Please answer these from the text excerpt on speech emotion recognition.
(a) How many papers is the article cited in?
(b) Which three corpora are used to evaluate the proposed method, and what language is each in?
(c) What absolute improvements are reported for two of the three databases?

### Text excerpt

..........

Tr. SPIIRAN, 2019 Issue 18, volume 1, Pages 30–56 (Mi trspy1038)

This article is cited in 16 papers

Artificial Intelligence, Knowledge and Data Engineering

Modeling short-term and long-term dependencies of the speech signal for paralinguistic emotion classification

O. V. Verkholyaka, H. Kayab, A. A. Karpova

a St. Petersburg Institute for Informatics and Automation of the Russian Academy of Sciences (SPIIRAS)
b Namık Kemal University

Abstract: Recently, Speech Emotion Recognition (SER) has become an important research topic of affective computing. It is a difficult problem, where some of the greatest challenges lie in the feature selection and representation tasks. A good feature representation should be able to reflect global trends as well as temporal structure of the signal, since emotions naturally evolve in time; it has become possible with the advent of Recurrent Neural Networks (RNN), which are actively used today for various sequence modeling tasks. This paper proposes a hybrid approach to feature representation, which combines traditionally engineered statistical features with Long Short-Term Memory (LSTM) sequence representation in order to take advantage of both short-term and long-term acoustic characteristics of the signal, therefore capturing not only the general trends but also temporal structure of the signal. The evaluation of the proposed method is done on three publicly available acted emotional speech corpora in three different languages, namely RUSLANA (Russian speech), BUEMODB  (Turkish speech) and EMODB (German speech). Compared to the traditional approach, the results of our experiments show an absolute improvement of 2.3% and 2.8% for two out of three databases, and a comparative performance on the third. Therefore, provided enough training data, the proposed method proves effective in modelling emotional content of speech utterances.

Keywords: speech emotion recognition, computational paralinguistics, affective computing, feature representation, context modelling, artificial neural networks, long short-term memory.

..........

### Source data
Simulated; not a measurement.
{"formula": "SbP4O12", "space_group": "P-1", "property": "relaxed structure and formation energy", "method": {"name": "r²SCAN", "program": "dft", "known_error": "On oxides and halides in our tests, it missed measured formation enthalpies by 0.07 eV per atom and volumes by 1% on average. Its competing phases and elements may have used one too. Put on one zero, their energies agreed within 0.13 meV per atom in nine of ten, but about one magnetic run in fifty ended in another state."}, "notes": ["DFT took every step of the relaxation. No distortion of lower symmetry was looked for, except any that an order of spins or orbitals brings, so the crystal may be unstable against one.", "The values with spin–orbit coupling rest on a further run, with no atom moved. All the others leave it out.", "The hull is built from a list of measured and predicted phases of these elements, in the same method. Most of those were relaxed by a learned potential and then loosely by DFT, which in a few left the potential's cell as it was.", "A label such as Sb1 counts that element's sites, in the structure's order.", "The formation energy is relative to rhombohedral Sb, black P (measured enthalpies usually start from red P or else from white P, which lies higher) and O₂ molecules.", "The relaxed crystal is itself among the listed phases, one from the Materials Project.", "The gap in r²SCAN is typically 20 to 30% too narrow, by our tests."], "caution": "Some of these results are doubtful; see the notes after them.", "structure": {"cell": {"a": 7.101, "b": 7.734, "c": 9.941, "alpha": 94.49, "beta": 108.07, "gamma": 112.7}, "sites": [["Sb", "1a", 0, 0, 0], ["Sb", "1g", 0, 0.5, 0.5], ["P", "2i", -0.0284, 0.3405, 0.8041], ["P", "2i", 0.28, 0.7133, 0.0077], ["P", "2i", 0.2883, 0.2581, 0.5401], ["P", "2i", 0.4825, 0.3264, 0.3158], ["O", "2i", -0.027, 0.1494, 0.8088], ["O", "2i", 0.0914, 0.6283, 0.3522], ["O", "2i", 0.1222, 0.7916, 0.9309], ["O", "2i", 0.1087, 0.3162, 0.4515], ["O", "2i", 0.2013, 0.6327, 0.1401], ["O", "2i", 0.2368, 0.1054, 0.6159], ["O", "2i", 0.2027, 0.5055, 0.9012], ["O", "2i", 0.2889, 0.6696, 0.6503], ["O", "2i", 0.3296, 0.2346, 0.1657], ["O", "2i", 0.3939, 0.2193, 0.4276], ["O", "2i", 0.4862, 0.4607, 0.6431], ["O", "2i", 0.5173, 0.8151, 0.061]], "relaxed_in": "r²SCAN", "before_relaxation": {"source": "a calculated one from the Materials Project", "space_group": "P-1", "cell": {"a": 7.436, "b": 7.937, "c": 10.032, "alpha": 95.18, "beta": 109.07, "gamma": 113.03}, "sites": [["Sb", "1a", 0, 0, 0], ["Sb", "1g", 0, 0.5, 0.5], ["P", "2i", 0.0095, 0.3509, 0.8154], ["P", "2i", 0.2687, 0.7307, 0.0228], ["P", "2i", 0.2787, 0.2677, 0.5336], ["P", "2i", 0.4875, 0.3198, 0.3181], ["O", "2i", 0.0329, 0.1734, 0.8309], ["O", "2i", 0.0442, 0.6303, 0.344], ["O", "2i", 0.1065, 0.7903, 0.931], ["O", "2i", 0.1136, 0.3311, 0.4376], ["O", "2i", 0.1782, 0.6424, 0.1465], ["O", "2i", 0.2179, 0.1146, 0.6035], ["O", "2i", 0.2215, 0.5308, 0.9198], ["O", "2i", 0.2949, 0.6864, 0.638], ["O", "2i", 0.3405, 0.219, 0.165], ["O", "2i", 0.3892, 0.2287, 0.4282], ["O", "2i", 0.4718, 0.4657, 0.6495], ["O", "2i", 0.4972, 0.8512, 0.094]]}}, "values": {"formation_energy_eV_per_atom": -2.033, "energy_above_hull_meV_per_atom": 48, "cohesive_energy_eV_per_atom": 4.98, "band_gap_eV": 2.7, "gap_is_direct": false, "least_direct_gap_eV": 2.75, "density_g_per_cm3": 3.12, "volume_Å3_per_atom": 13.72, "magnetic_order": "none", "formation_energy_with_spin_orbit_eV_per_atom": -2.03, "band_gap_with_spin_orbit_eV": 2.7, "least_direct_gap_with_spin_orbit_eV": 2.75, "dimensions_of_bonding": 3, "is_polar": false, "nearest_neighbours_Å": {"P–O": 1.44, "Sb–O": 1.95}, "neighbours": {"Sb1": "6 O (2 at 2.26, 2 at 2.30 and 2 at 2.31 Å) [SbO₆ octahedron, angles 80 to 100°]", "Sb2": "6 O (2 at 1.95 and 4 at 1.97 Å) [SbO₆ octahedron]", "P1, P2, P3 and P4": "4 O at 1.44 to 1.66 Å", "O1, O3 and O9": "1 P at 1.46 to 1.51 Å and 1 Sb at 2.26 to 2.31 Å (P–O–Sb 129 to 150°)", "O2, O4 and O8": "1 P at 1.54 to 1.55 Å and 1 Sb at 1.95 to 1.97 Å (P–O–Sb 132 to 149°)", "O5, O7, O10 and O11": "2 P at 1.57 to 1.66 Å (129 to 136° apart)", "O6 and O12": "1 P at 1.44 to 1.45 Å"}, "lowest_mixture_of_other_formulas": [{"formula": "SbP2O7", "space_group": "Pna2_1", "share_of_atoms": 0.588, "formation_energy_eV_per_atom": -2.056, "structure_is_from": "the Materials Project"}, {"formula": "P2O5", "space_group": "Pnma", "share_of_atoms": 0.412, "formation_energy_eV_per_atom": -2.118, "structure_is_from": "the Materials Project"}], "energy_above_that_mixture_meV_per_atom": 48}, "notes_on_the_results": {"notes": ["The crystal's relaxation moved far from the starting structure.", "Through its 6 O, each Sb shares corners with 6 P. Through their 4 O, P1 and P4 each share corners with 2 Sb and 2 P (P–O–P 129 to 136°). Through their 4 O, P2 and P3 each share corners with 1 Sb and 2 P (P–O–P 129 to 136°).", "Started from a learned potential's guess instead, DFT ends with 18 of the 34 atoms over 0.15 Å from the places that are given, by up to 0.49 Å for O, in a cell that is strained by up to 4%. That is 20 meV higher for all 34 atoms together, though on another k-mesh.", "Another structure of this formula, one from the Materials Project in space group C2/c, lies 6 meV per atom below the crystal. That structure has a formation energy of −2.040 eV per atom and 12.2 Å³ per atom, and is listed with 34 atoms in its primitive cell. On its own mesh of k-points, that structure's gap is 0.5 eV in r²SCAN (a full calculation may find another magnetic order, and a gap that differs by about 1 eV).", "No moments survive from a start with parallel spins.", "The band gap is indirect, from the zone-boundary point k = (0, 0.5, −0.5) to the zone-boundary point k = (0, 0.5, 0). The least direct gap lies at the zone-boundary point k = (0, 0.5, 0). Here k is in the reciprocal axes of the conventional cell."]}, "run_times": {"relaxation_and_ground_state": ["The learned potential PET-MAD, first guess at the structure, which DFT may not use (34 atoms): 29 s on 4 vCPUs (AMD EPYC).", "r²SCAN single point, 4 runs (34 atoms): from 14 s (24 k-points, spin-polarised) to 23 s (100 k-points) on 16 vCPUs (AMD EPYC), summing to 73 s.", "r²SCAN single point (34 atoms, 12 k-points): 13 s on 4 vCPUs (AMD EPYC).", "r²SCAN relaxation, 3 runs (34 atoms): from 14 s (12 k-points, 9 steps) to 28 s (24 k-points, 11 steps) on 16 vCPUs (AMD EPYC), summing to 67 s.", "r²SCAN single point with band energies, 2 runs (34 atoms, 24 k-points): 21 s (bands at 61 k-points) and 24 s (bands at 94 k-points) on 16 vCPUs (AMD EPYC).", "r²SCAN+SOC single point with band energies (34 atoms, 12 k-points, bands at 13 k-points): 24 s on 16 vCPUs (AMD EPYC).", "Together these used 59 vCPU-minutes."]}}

..........

### Result of this exercise
(a) 16
(b) RUSLANA (Russian), BUEMODB (Turkish) and EMODB (German)
(c) 2.3% and 2.8%